The option "firstalias" will configure the Virtual IP ahead of the interface ip address, since ifconfig will not make the ip address configuration be persistent through reboots, so the Virtual IP address needs to be re-configured right after the management node is rebooted. This non-persistent Virtual IP address is designed to avoid ip address conflict when the crashed previous primary management is recovered with the Virtual IP address configured.

2. Add the alias ip address into the /etc/resolv.conf as the nameserver. Change the hostname resolution order to be using /etc/hosts before using name server. For AIX, change to "hosts=local,bind" in /etc/netsvc.conf; for Linux change to "hosts: files dns" in /etc/nsswitch.conf.

3. Change hostname to the hostname that resolves to the Virtual IP address. This is required for xCAT and DB2 to be setup properly.

4. Install xCAT. The procedure described in [Setting_Up_a_Linux_xCAT_Mgmt_Node] or [XCAT_AIX_Cluster_Overview_and_Mgmt_Node] should be used for the xCAT setup on the primary management node.

5. Check the site table master and nameservers and network tftpserver attribute is the Virtual ip

lsdef site

If not correct:

chdef -t site master=9.114.47.97
chdef -t site nameservers=9.114.47.97
chdef -t network tftpserver=9.114.47.97

Check the policy table to make sure the hostname (aixmn1) of the Management node will resolve to the Virtual ip

tabdump policy  
"1.2","aixmn1",,,,,,"trusted",,

6. Change the databaseloc in site table

chdef -t site databaseloc=/db2database

7. Install DB2. DB2 will be used as the xCAT database system, please refer to the doc [Setting_Up_DB2_as_the_xCAT_DB].

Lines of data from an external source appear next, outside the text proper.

Relaxed structures: Ag2ZnSiS2Te2

The S and Te atoms of Ag2ZnSiS2Te2 were arranged in different patterns on the sites that they share. All patterns used one cell of 16 atoms with 8 of these sites, and the atoms and the lattice relaxed.

Ag2ZnSiS2Te2 (Cm), relaxed in PBEsol (VASP):
{"group": "Cm", "cell": {"a": 12.227, "b": 7.949, "c": 7.938, "beta": 90.86}, "sites": [["Ag", "4b", 0.4779, 0.2092, 0.7208], ["Ag", "4b", 0.478, 0.2815, 0.2908], ["S", "2a", 0.1233, 0, 0.2742], ["S", "2a", 0.1299, 0.5, 0.7463], ["S", "4b", 0.3306, 0.2275, 0.5002], ["Si", "2a", 0.2264, 0.5, 0.9762], ["Si", "2a", 0.2319, 0, 0.4908], ["Te", "2a", 0.0997, 0, 0.7337], ["Te", "2a", 0.105, 0.5, 0.2339], ["Te", "4b", 0.353, 0.2531, 0.002], ["Zn", "2a", 0.2179, 0, 0.0168], ["Zn", "2a", 0.2348, 0.5, 0.5004]]}

Ag2ZnSiS2Te2 (Cm), relaxed in r2SCAN (VASP):
{"group": "Cm", "cell": {"a": 12.499, "b": 7.984, "c": 7.962, "beta": 90.83}, "sites": [["Ag", "4b", 0.478, 0.2825, 0.2915], ["Ag", "4b", 0.478, 0.2092, 0.719], ["S", "2a", 0.126, 0, 0.2743], ["S", "2a", 0.1327, 0.5, 0.7502], ["S", "4b", 0.3277, 0.225, 0.5002], ["Si", "2a", 0.2272, 0.5, 0.9777], ["Si", "2a", 0.2313, 0, 0.49], ["Te", "2a", 0.1017, 0, 0.7324], ["Te", "2a", 0.1071, 0.5, 0.2334], ["Te", "4b", 0.351, 0.2543, 0.0017], ["Zn", "2a", 0.2187, 0, 0.0159], ["Zn", "2a", 0.2335, 0.5, 0.5012]]}

Ag2ZnSiS2Te2 (Pm), relaxed in PBEsol (VASP):
{"group": "Pm", "cell": {"a": 7.264, "b": 8.051, "c": 7.297, "beta": 115.37}, "sites": [["Ag", "2c", 0.1551, 0.2505, 0.2427], ["Ag", "2c", 0.8107, 0.2496, 0.8163], ["S", "1a", 0.0493, 0, 0.3914], ["S", "1b", 0.0809, 0.5, 0.4177], ["S", "2c", 0.1626, 0.2721, 0.8769], ["Si", "1a", 0.7211, 0, 0.2834], ["Si", "1b", 0.219, 0.5, 0.7471], ["Te", "1a", 0.6158, 0, 0.9088], ["Te", "1b", 0.6039, 0.5, 0.8956], ["Te", "2c", 0.5818, 0.2413, 0.4024], ["Zn", "1a", 0.2153, 0, 0.7433], ["Zn", "1b", 0.7222, 0.5, 0.2881]]}

Ag2ZnSiS2Te2 (Pm), relaxed in r2SCAN (VASP):
{"group": "Pm", "cell": {"a": 7.384, "b": 8.085, "c": 7.432, "beta": 115.97}, "sites": [["Ag", "2c", 0.1605, 0.2504, 0.2434], ["Ag", "2c", 0.8052, 0.2503, 0.8149], ["S", "1a", 0.047, 0, 0.3951], ["S", "1b", 0.0843, 0.5, 0.4256], ["S", "2c", 0.1559, 0.2743, 0.8698], ["Si", "1a", 0.7235, 0, 0.2842], ["Si", "1b", 0.2186, 0.5, 0.7493], ["Te", "1a", 0.615, 0, 0.9142], ["Te", "1b", 0.5993, 0.5, 0.8972], ["Te", "2c", 0.5865, 0.2408, 0.3988], ["Zn", "1a", 0.2174, 0, 0.7447], ["Zn", "1b", 0.7267, 0.5, 0.2882]]}

Ag2ZnSiS2Te2 (C2), relaxed in HSE06 (VASP):
{"group": "C2", "cell": {"a": 8.049, "b": 12.489, "c": 8.116, "beta": 90.49}, "sites": [["Ag", "2a", 0, 0.2409, 0], ["Ag", "2a", 0, 0.7681, 0], ["Ag", "2b", 0, 0.2742, 0.5], ["Ag", "2b", 0, 0.8088, 0.5], ["S", "4c", 0.0208, 0.9209, 0.7671], ["S", "4c", 0.2458, 0.6248, 0.0192], ["Si", "4c", 0.2393, 0.0218, 0.7683], ["Te", "4c", 0.0107, 0.4023, 0.2345], ["Te", "4c", 0.2397, 0.6377, 0.4849], ["Zn", "4c", 0.235, 0.0226, 0.2331]]}

Ag2ZnSiS2Te2 (C2), relaxed in PBEsol (VASP):
{"group": "C2", "cell": {"a": 7.991, "b": 12.142, "c": 8.064, "beta": 90.76}, "sites": [["Ag", "2a", 0, 0.2356, 0], ["Ag", "2a", 0, 0.7686, 0], ["Ag", "2b", 0, 0.2729, 0.5], ["Ag", "2b", 0, 0.8154, 0.5], ["S", "4c", 0.017, 0.9172, 0.7692], ["S", "4c", 0.2421, 0.6286, 0.0159], ["Si", "4c", 0.2397, 0.0218, 0.7686], ["Te", "4c", 0.0075, 0.3985, 0.2327], ["Te", "4c", 0.2351, 0.6407, 0.488], ["Zn", "4c", 0.2348, 0.023, 0.2325]]}

Ag2ZnSiS2Te2 (C2), relaxed in r2SCAN (VASP):
{"group": "C2", "cell": {"a": 8.024, "b": 12.418, "c": 8.098, "beta": 90.66}, "sites": [["Ag", "2a", 0, 0.2394, 0], ["Ag", "2a", 0, 0.7681, 0], ["Ag", "2b", 0, 0.2736, 0.5], ["Ag", "2b", 0, 0.8116, 0.5], ["S", "4c", 0.0191, 0.9201, 0.7683], ["S", "4c", 0.2445, 0.6255, 0.0171], ["Si", "4c", 0.2394, 0.0218, 0.7691], ["Te", "4c", 0.009, 0.4011, 0.2344], ["Te", "4c", 0.2383, 0.6386, 0.4861], ["Zn", "4c", 0.2348, 0.0227, 0.2336]]}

Verify xcat is running on DB2 by running:

lsxcatd -a

8. Install LL code for the EMS.

9. Install TEAL code.

10. Install CNM.

11. Backup the xCAT database tables for the current configuration on standby management node, using command dumpxCATdb -p <yourbackupdir>.

12. Setup a crontab to backup the database each night by running dumpxCATdb and storing the backup to some filesystem not on the shared disk.

13. Stop the xcatd daemon, TEAL,CNM,conserver from starting on reboot:

On AIX:

  stopsrc -s xcatd
  chitab "xcatd:2:off:/opt/xcat/sbin/restartxcatd &gt; /dev/console 2&gt;&1"


  stopsrc -s teal
  chitab "teal:2:off:/usr/bin/startsrc -s teal &gt; /dev/console 2&gt;&1"


  stopsrc -s teal_ll
  chitab "teal_ll:2:off:/usr/bin/startsrc -s teal &gt; /dev/console 2&gt;&1"


  stopsrc -s conserver
  chitab "conserver:2:off:/usr/bin/startsrc -s conserver &gt; /dev/console 2&gt;&1"

  chnwm -d 
  rmitab "cnmd:2345:respawn:/opt/isnm/cnm/bin/startCNMD 1&gt;/dev/null 2&gt;&1"

Make sure that in /etc/rc.tcpip,the following lines are commented out.

grep named /etc/rc.tcpip
#start /usr/sbin/named "$src_running"


grep dhcpsd /etc/rc.tcpip
#start /usr/sbin/dhcpsd "$src_running"

On Linux:

 service xcatd stop
 chkconfig --level 345 xcatd off  
 service teal stop
 chkconfig teal off
 service cnm stop
 chkconfig cnm off
 service conserver off
 chkconfig --level 2345 conserver off
 service dhcpd stop
 chkconfig --level 2345 dhcpd off

14. Stop DB2 and prevent DB2 from auto starting at boot time

  su - xcatdb
  db2 connect reset
  db2 force applications all
  db2 terminate
  db2stop
  exit

on AIX:

  /opt/IBM/db2/V9.7/instance/db2iset -g DB2AUTOSTART=no
  /opt/IBM/db2/V9.7/instance/db2iauto -off xcatdb

on Linux:

  /opt/ibm/db2/V9.7/instance/db2iset -g DB2AUTOSTART=no
  /opt/ibm/db2/V9.7/instance/db2iauto -off xcatdb

15. (DFM only) Install DFM package,Setup xCAT to communicate directly to the System P server's service processor. Refer to the doc [XCAT_Power_775_Hardware_Management].

 xCAT-dfm RPM 
 ISNM-hdwr_svr RPM (linux) 
 isnm.hdwr_svr installp package (AIX)

18. If node is managed by the Management Node,change the noderes table tftpserver & xcatmaster & nfsserver attributes to the Virtual ip

19. Set the hostname back to original non-alias hostname.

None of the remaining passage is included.